IIRC, Michal was not happy that I propagate the KeyID to very core
allcoator and we've talked about wrappers around existing APIs as a better
solution.
Michal, is it correct?
> > +/*
> > + * Encrypted page has to be cleared once keyid is set, not on allocation.
> > + */
> > +static inline bool encrypted_page_needs_zero(int keyid, gfp_t *gfp_mask)
> > +{
> > + if (!keyid)
> > + return false;
> > +
> > + if (*gfp_mask & __GFP_ZERO) {
> > + *gfp_mask &= ~__GFP_ZERO;
> > + return true;
> > + }
> > +
> > + return false;
> > +}
>
> Shouldn't this be zero_page_at_alloc()?
>
> Otherwise, it gets confusing about whether the page needs zeroing at
> *all*, vs at alloc vs. free.
I like your idea with deferred_page_zero() below. I'll go with it.

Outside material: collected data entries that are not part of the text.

DFT results

compound, symmetry, system, functional, remark, result, experimental value
CsN2, I4/mmm, -, MACE-MPA-0 (machine-learned potential), -, E_f -0.3 eV per atom, -
hcp metallic lithium, -, -, DFT (r2SCAN), -, Debye characteristic temperature from elastic data 380.4 K, "Debye temperature 355 K (hcp, calorimetric, low-temperature limit)"
BN, F-43m, "+3.6% uniaxial strain along [001], other dimensions held", DFT (PBEsol), -, ⟨dNN⟩ 1.581 angstrom; minimum distance from B to its nearest neighbors 1.581 angstrom; longest B bond length in the first coordination shell 1.581 angstrom, -
zinc-blende GaP, F-43m, +1.6% biaxial strain in the (001) plane, HSE06@PBE, -, computed bandgap energy 2.0 eV, unstrained GaP (F-43m): band gap 2.24 eV (300 K)
NiAs-type AuSn, -, +3% biaxial strain in the (11-20) plane, DFT (r2SCAN), -, "mean density of states in a window of roughly ±0.2 eV centred on EF 0.330 states/eV per atom; average vF 11.49 10⁵ m/s; average in-plane normal stress (+ tensile, − compressive) 2.634 GPa", -
HfZr2N3, I4/mmm, -, DFT (r2SCAN), without LO-TO splitting, highest phonon wavenumber at q = 0 (without LO–TO splitting) 509 cm-1, -
cooperite (platinum monosulfide), -, -1.5% uniaxial strain along [001], revTPSS, -, computed bandgap energy 0.6 eV, "PtS (tetragonal, B17, P42/mmc): band gap 0.64 eV (polycrystal, thermal gap, p-type)"
Heusler TiRu2Al, Fm-3m, -, DFT (PBEsol), -, E_f -0.7 eV per atom, -
cadmium thioaluminate, Fd-3m, on the lattice of ZnAl2S4, DFT (r2SCAN), -, computed minimum direct energy gap 3.034 eV, "CdAl2S4 (I-4): optical gap 3.94 eV (assuming a direct transition, at 85 K, from optical transmittance and reflectance, on a single crystal)"
AlBP2, R3m, -0.8% uniaxial strain along [0001], DFT (PBEsol), -, a 3.510 angstrom; c-axis length 17.70 angstrom; volumetric mass density 2.631 g/cc; ⟨dNN⟩ 2.071 angstrom; minimum distance from B to its nearest neighbors 1.957 angstrom; longest B bond length in the first coordination shell 2.112 angstrom, -
LaZn5, P6/mmm, -, PET-OMAD-S (machine-learned potential), -, bulk modulus B0 78 GPa, -
CaZnO2, I41/amd, -, mBJ, -, electron effective mass m* 0.43 mₑ, -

> > +static inline struct page *alloc_pages_node_keyid(int nid, int keyid,
> > + gfp_t gfp_mask, unsigned int order)
> > +{
> > + if (nid == NUMA_NO_NODE)
> > + nid = numa_mem_id();
> > +
> > + return __alloc_pages_node_keyid(nid, keyid, gfp_mask, order);
> > +}
>
> We have an innumerable number of (__)?alloc_pages* functions. This adds
> two more. I'm not a big fan of making this worse.
>
> Do I have a better idea? Not really. The best I have is to start being
> more careful about all of the arguments and actually formalize the list
> of things that we need to succeed in an allocation in a struct
> alloc_args or something.
Sounds like a separate project to me :)
> > #define alloc_page(gfp_mask) alloc_pages(gfp_mask, 0)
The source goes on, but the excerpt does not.